Scaling WebSocket servers: why sticky sessions aren't the only answer.
WebSockets make horizontal scaling harder than stateless HTTP. Sticky sessions are the simple solution. Redis pub/sub is the scalable one. When each approach is right.
The stateful scaling problem
HTTP is largely stateless — each request carries all the information needed to handle it, and any server can handle any request. This makes horizontal scaling straightforward: add servers behind a load balancer, distribute requests round-robin.
WebSocket connections are stateful. A connected client has an ongoing relationship with a specific server process. The server holds the socket object in memory. If a client connects to Server A and a message is published that should reach them, Server B can’t deliver it — it doesn’t have the socket.
Sticky sessions
The simplest solution is sticky sessions: configure the load balancer to always route a given client to the same server. The client’s first request establishes which server “owns” them. Subsequent requests (and the WebSocket upgrade) go to the same server.
upstream websocket_servers {
ip_hash; # route by client IP -- simple sticky session
server ws1.internal:8080;
server ws2.internal:8080;
server ws3.internal:8080;
}
With sticky sessions, the in-memory pub/sub approach works. All clients assigned to a server communicate directly. The problem is server failures: if Server A goes down, all clients on it are disconnected. They reconnect and land on the remaining servers, which have no knowledge of their subscriptions. Clients need to re-subscribe.
Sticky sessions are appropriate for:
- Moderate scale (thousands, not millions of connections)
- Use cases where reconnection + re-subscription is acceptable
- Simple deployments where operational simplicity outweighs perfect availability
Redis pub/sub for horizontal broadcast
For true horizontal scalability, use a shared message broker. All server instances publish to and subscribe from a central Redis instance. When a message needs to go to clients on any server, it’s published to Redis. All servers receive it and deliver it to their local clients.

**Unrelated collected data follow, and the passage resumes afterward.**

Simulation summary

crystal  space group  system  theory  remark  result  observed
Fr4BiAsP4  Fmm2  -  AM05  doubtful: it includes the strain energy of another functional's geometry  energy of mixing from Fr2AsP2 and Fr2BiP2 in the Fmmm structure 1.812 meV/atom  -
cubic Sn6SiS8  F-43m  -  rVV10  -  volume 31.4 Å³/atom  -
Ba4HfGe3O12  P4/mmm  -  PBEsol  -  mean electron effective mass 0.30 m_e  -
orthorhombic Ti3Zn2Cd  Cmmm  -  r2SCAN  -  formation energy -0.17 eV/atom  -
MgZrRuRh  F-43m  -  PBEsol  -  elastic constant C44 73.71 GPa; Drude plasma energy (mean over directions) 5.345 eV; resistivity times mean free path, ρλ (mean over directions) 9.581 10⁻¹⁶ Ω m²; Poisson's ratio (Hill average) 0.306; longitudinal speed of sound in a polycrystal 5.616 km/s; transverse speed of sound in a polycrystal 2.968 km/s  -
rhombohedral Ba2PtSe  R-3m  -  r2SCAN  without LO-TO splitting  highest zone-center phonon frequency 124 cm-1  -
HfPt2In  P4/mmm  -  r2SCAN  -  formation energy -0.88 eV/atom  -
TiAgSn  P63/mmc  -  HSE06  -  density of states within about 0.2 eV of the Fermi level 0.558 states/eV per atom  -
rhombohedral ordered Ge0.375Si0.625  R3m  -1.6% uniaxial strain along [0001]  optPBE-vdW  -  calculated band gap 0.58 eV  -
alpha-B  -  +1.2% biaxial strain in the (0001) plane  r2SCAN  -  static dielectric constant 9.2  unstrained B (β-rhombohedral, R-3m): static permittivity 10.6
monoclinic InAl2GaBAs5  Cm  +3% biaxial strain in the (001) plane  r2SCAN  -  lowest optical phonon at the zone centre (negative if imaginary) 59.95 cm⁻¹  -
hexagonal CdSe  -  -  r2SCAN  -  highest zone-centre vibration of the computed cell 190.9 cm⁻¹  -
MgCdHgZnS4  Pm  -  PBEsol  doubtful  static dielectric constant 10.7  -
L12 FePt3  Pm-3m  +1.5% uniaxial strain along [110]  mBEEF  not the ground state  net magnetic moment 1.11 μB/atom  unstrained FePt3 (disordered, Fm-3m): saturation moment per atom 1 μB (disordered by plastic deformation, 24.9 at.% Fe)
MgHg2ZnSe4  P-42m  -  HSE06  -  volume 27.0 Å³/atom  -
ScPt8  I4/mmm  -  PBEsol  -  calculated band gap 0.00 eV  -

const Redis = require('ioredis');
const { WebSocketServer } = require('ws');
const subscriber = new Redis();
const publisher = new Redis();
const wss = new WebSocketServer({ port: 8080 });
// Each server process tracks its own clients
const localClients = new Map(); // userId -> WebSocket
// Subscribe to the global channel
subscriber.subscribe('broadcast');
subscriber.on('message', (channel, message) => {
const { targetUserId, payload } = JSON.parse(message);
// Deliver to local clients if they're connected to this server
if (targetUserId) {
const ws = localClients.get(targetUserId);
if (ws?.readyState === 1) {
ws.send(payload);
}
} else {
// Broadcast to all local clients
localClients.forEach(ws => {
if (ws.readyState === 1) ws.send(payload);
});
}
});
wss.on('connection', (ws, request) => {
const userId = request.user.id;
localClients.set(userId, ws);
ws.on('close', () => localClients.delete(userId));
});
// To send a message (from anywhere in the codebase):
function sendToUser(userId, data) {
publisher.publish('broadcast', JSON.stringify({
targetUserId: userId,
payload: JSON.stringify(data),
}));
}
Now any server instance can trigger delivery to any client, regardless of which server they’re connected to.
Channel-based routing
For pub/sub with channels, extend the Redis pattern:
// Each server subscribes all its clients' channels to Redis
function subscribeToChannel(ws, channel) {
localSubscriptions.get(channel)?.add(ws)
?? localSubscriptions.set(channel, new Set([ws]));
// Subscribe this server process to the Redis channel if not already
if (!redisSubscriptions.has(channel)) {
subscriber.subscribe(channel);
redisSubscriptions.add(channel);
}
}
// Publish to a channel
function publish(channel, data) {
publisher.publish(channel, JSON.stringify(data));
}
When to use each approach
Sticky sessions when:
- Single-digit server count
- Simplicity matters more than perfect availability
- Reconnection is acceptable and re-subscription is cheap
Redis pub/sub when:
- More than a few servers
- Server failure should not cause message loss
- Clients should receive messages regardless of which server they connect to
A third option worth knowing: managed services like Ably, Pusher, and Socket.io’s hosted platform handle all of this for you. For large scale, the operational complexity of managing Redis + WebSocket servers often outweighs the cost of a managed service.